▸ **WORK REQUEST**
According to the thread on async support, which library does httpx use to provide support for both asyncio and trio?

(TEXT PROVIDED Opens)

The more people ask for it the easier it will be to prioritise

Just chiming in here that I'd also really like async sypport.

As a user of the trio async-framework it would be great if you could also support that (it is supported by httpx).

To support users of both asyncio and trio you need to not use any asyncio primitives directly (asymc/await are fine) but instead use the equivalent functionality provided by the AnyIO library (this is how httpx provides support for both frameworks).

Using AnyIO automatically gives you support for both async-frameworks and has the additional benefit of providing a clean structured-concurrency (SC) api which should be easier to develop against than asyncio.

Many of the ideas developed by trio are now considered best practice for writing async code. Notably, the asyncio.TaskGroup is modelled off Trio's Nursery construct. asyncio.TaskGroup is only available on 3.11 but by using AnyIO you can use modern async constructs in earlier Python versions.

dhirschfeld avatar Jan 10 '24 03:01 dhirschfeld

Thanks for the signal, everyone. This feature is now being developed. I'll post updates on this issue as we move closer to release. Pull requests implementing this behaviour should begin to pop up in the next couple weeks.

(TEXT PROVIDED Closes)
(SOURCE MATERIAL Opens)

ML estimates (not first-principles results)

At the ML-HSE06+SOC level, the In0.3125Ga0.6875As0.8125Sb0.1875/In0.5Ga0.5As0.9375Sb0.0625 heterojunction, strained to AlP0.125Sb0.875 (110) (remark: this method failed a lab check) shows a barrier height for electrons going from In0.3125Ga0.6875As0.8125Sb0.1875 to In0.5Ga0.5As0.9375Sb0.0625 of -0.1 eV.
At the ML-HSE06+SOC level, the CdSe0.9375Te0.0625/Hg0.6875Cd0.3125Se heterojunction, strained to GaP0.1875Sb0.8125 (110) (remark: this method failed a lab check) shows a barrier height for electrons going from CdSe0.9375Te0.0625 to Hg0.6875Cd0.3125Se of -0.8 eV.
According to ML-HSE06+SOC, Al0.1875Ga0.8125As/Zn0.5Mg0.5S0.875Te0.125 on GaAs(001) (remark: this method failed a lab check) has a barrier height for electrons going from Al0.1875Ga0.8125As to Zn0.5Mg0.5S0.875Te0.125 of 0.2 eV.
At the ML-HSE06+SOC level, the Ge/Si0.78125Ge0.125Sn0.09375 heterojunction, strained to Si0.25Ge0.75 (110) (remark: this method failed a lab check) shows a barrier height for electrons going from Ge to Si0.78125Ge0.125Sn0.09375 of -0.3 eV.
According to ML-HSE06+SOC, Hg0.125Zn0.875Te/In0.8125Ga0.1875As0.75P0.25 on GaSb(110) (remark: this method failed a lab check) has a barrier height for electrons going from Hg0.125Zn0.875Te to In0.8125Ga0.1875As0.75P0.25 of -1.4 eV.
According to ML-HSE06+SOC, Ge/In0.5625Ga0.4375P on GaP(110) (remark: this method failed a lab check) has a barrier height for electrons going from Ge to In0.5625Ga0.4375P of 0.2 eV.
According to ML-HSE06+SOC, the Al0.5625Ga0.4375As/MgSe0.25Te0.75 heterojunction, strained to CdTe (110) (remark: this method failed a lab check) has a barrier height for electrons going from Al0.5625Ga0.4375As to MgSe0.25Te0.75 of 1.3 eV.
According to ML-HSE06+SOC, Ge/In0.8125Ga0.1875P on Ge(110) (remark: this method failed a lab check) has a barrier height for electrons going from Ge to In0.8125Ga0.1875P of 0.0 eV.
According to ML-HSE06+SOC, the Al0.3125Ga0.6875Sb/In0.8125Al0.1875As0.75Sb0.25 heterojunction, strained to In0.5625Al0.4375P (001) (remark: this method failed a lab check) has a barrier height for electrons going from Al0.3125Ga0.6875Sb to In0.8125Al0.1875As0.75Sb0.25 of -0.5 eV.
At the ML-HSE06+SOC level, the Al0.9375Ga0.0625As0.5P0.5/Ge heterojunction, strained to GaP (001) (remark: this method failed a lab check) shows a barrier height for electrons going from Al0.9375Ga0.0625As0.5P0.5 to Ge of 0.3 eV.
At the ML-HSE06+SOC level, the Al0.0625Ga0.9375As0.5625Sb0.4375/GaP0.5Sb0.5 heterojunction, strained to GaAs (001) (remark: this method failed a lab check) shows a barrier height for electrons going from Al0.0625Ga0.9375As0.5625Sb0.4375 to GaP0.5Sb0.5 of 0.1 eV.
According to ML-HSE06+SOC, the In0.25Ga0.75As/Hg0.0625Mg0.9375S0.625Se0.375 heterojunction, strained to Si0.75Ge0.25 (001) (remark: this method failed a lab check) has a barrier height for electrons going from In0.25Ga0.75As to Hg0.0625Mg0.9375S0.625Se0.375 of 0.3 eV.
According to ML-HSE06+SOC, the In0.4375Ga0.5625As/GaAs0.5Sb0.5 heterojunction, strained to GaP0.5625Sb0.4375 (110) (remark: this method failed a lab check) has a barrier height for electrons going from In0.4375Ga0.5625As to GaAs0.5Sb0.5 of 0.5 eV.
At the ML-HSE06+SOC level, In0.3125Al0.375Ga0.3125As0.25Sb0.75/Al0.25Ga0.75Sb on GaSb(001) (remark: this method failed a lab check) shows a barrier height for electrons going from In0.3125Al0.375Ga0.3125As0.25Sb0.75 to Al0.25Ga0.75Sb of 0.2 eV.
At the ML-HSE06+SOC level, the Zn0.3125Cd0.6875Se/In0.125Al0.875As heterojunction, strained to In0.375Ga0.625As (001) (remark: this method failed a lab check) shows a barrier height for electrons going from Zn0.3125Cd0.6875Se to In0.125Al0.875As of 0.8 eV.
According to ML-HSE06+SOC, the Si0.71875Ge0.28125/Si0.40625Ge0.59375 heterojunction, strained to GaAs (110) (remark: this method failed a lab check) has a barrier height for electrons going from Si0.71875Ge0.28125 to Si0.40625Ge0.59375 of 0.2 eV.
According to ML-HSE06+SOC, the Hg0.625Mg0.375Te/Zn0.5Cd0.5Te heterojunction, strained to GaSb (001) (remark: this method failed a lab check) has a barrier height for electrons going from Hg0.625Mg0.375Te to Zn0.5Cd0.5Te of 0.7 eV.
At the ML-HSE06+SOC level, the In0.3125Ga0.6875As0.9375Sb0.0625/Hg0.5Zn0.1875Mg0.3125S0.1875Se0.8125 heterojunction, strained to InP (001) (remark: this method failed a lab check) shows a barrier height for electrons going from In0.3125Ga0.6875As0.9375Sb0.0625 to Hg0.5Zn0.1875Mg0.3125S0.1875Se0.8125 of -0.2 eV.
According to ML-HSE06+SOC, the AlAs0.125Sb0.875/In0.8125Ga0.1875As heterojunction, strained to Al0.875Ga0.125Sb (001) (remark: this method failed a lab check) has a barrier height for electrons going from AlAs0.125Sb0.875 to In0.8125Ga0.1875As of -1.4 eV.
At the ML-HSE06+SOC level, the Al0.125Ga0.875Sb/In0.6875Al0.3125As0.75Sb0.25 heterojunction, strained to In0.125Al0.875Sb (001) (remark: this method failed a lab check) shows a barrier height for electrons going from Al0.125Ga0.875Sb to In0.6875Al0.3125As0.75Sb0.25 of -0.4 eV.
According to ML-HSE06+SOC, the In0.5625Ga0.4375As0.5P0.5/AlAs0.9375Sb0.0625 heterojunction, strained to InP (110) (remark: this method failed a lab check) has a barrier height for electrons going from In0.5625Ga0.4375As0.5P0.5 to AlAs0.9375Sb0.0625 of 0.6 eV.
According to ML-HSE06+SOC, the Ge/AlAs0.1875P0.8125 heterojunction, strained to GaP (001) (remark: this method failed a lab check) has a barrier height for electrons going from Ge to AlAs0.1875P0.8125 of -0.4 eV.
According to ML-HSE06+SOC, the In0.1875Al0.8125N/In0.3125Al0.6875N heterojunction, strained to ZnO (0001) (remark: this method failed a lab check) has a barrier height for electrons going from In0.1875Al0.8125N to In0.3125Al0.6875N of -0.5 eV.
According to ML-HSE06+SOC, Ge/AlAs0.8125Sb0.1875 on Si0.5Ge0.5(001) (remark: this method failed a lab check) has a barrier height for electrons going from Ge to AlAs0.8125Sb0.1875 of -0.2 eV.
At the ML-HSE06+SOC level, the In0.5Ga0.5As/GaAs0.625P0.375 heterojunction, strained to Ge (110) (remark: this method failed a lab check) shows a barrier height for electrons going from In0.5Ga0.5As to GaAs0.625P0.375 of 0.4 eV.
According to ML-HSE06+SOC, the In0.3125Al0.6875As0.8125Sb0.1875/InP heterojunction, strained to In0.375Al0.625As (001) (remark: this method failed a lab check) has a barrier height for electrons going from In0.3125Al0.6875As0.8125Sb0.1875 to InP of -0.5 eV.
At the ML-HSE06+SOC level, the MgS0.9375Se0.0625/Zn0.9375Mg0.0625Se heterojunction, strained to GaAs (001) (remark: this method failed a lab check) shows a barrier height for electrons going from MgS0.9375Se0.0625 to Zn0.9375Mg0.0625Se of -0.5 eV.
According to ML-HSE06+SOC, the ZnSe/AlAs heterojunction, strained to GaAs (001) (remark: this method failed a lab check) has a barrier height for electrons going from ZnSe to AlAs of 0.1 eV.
According to ML-HSE06+SOC, GaAs0.9375P0.0625/In0.375Al0.625P on GaAs(110) (remark: this method failed a lab check) has a barrier height for electrons going from GaAs0.9375P0.0625 to In0.375Al0.625P of 0.1 eV.
According to ML-HSE06+SOC, the Al0.875Ga0.125P0.8125Sb0.1875/Al0.8125Ga0.1875P heterojunction, strained to GaAs (001) (remark: this method failed a lab check) has a barrier height for electrons going from Al0.875Ga0.125P0.8125Sb0.1875 to Al0.8125Ga0.1875P of -0.1 eV.
According to ML-HSE06+SOC, the AlP0.9375Sb0.0625/Al0.875Ga0.125As0.3125Sb0.6875 heterojunction, strained to GaP (001) (remark: this method failed a lab check) has a barrier height for electrons going from AlP0.9375Sb0.0625 to Al0.875Ga0.125As0.3125Sb0.6875 of 0.0 eV.
At the ML-HSE06+SOC level, the AlP0.5625Sb0.4375/In0.8125Al0.1875As heterojunction, strained to GaAs (001) (remark: this method failed a lab check) shows a barrier height for electrons going from AlP0.5625Sb0.4375 to In0.8125Al0.1875As of -0.3 eV.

(SOURCE MATERIAL Closes)

▸ **TASK OUTPUT**
The AnyIO library.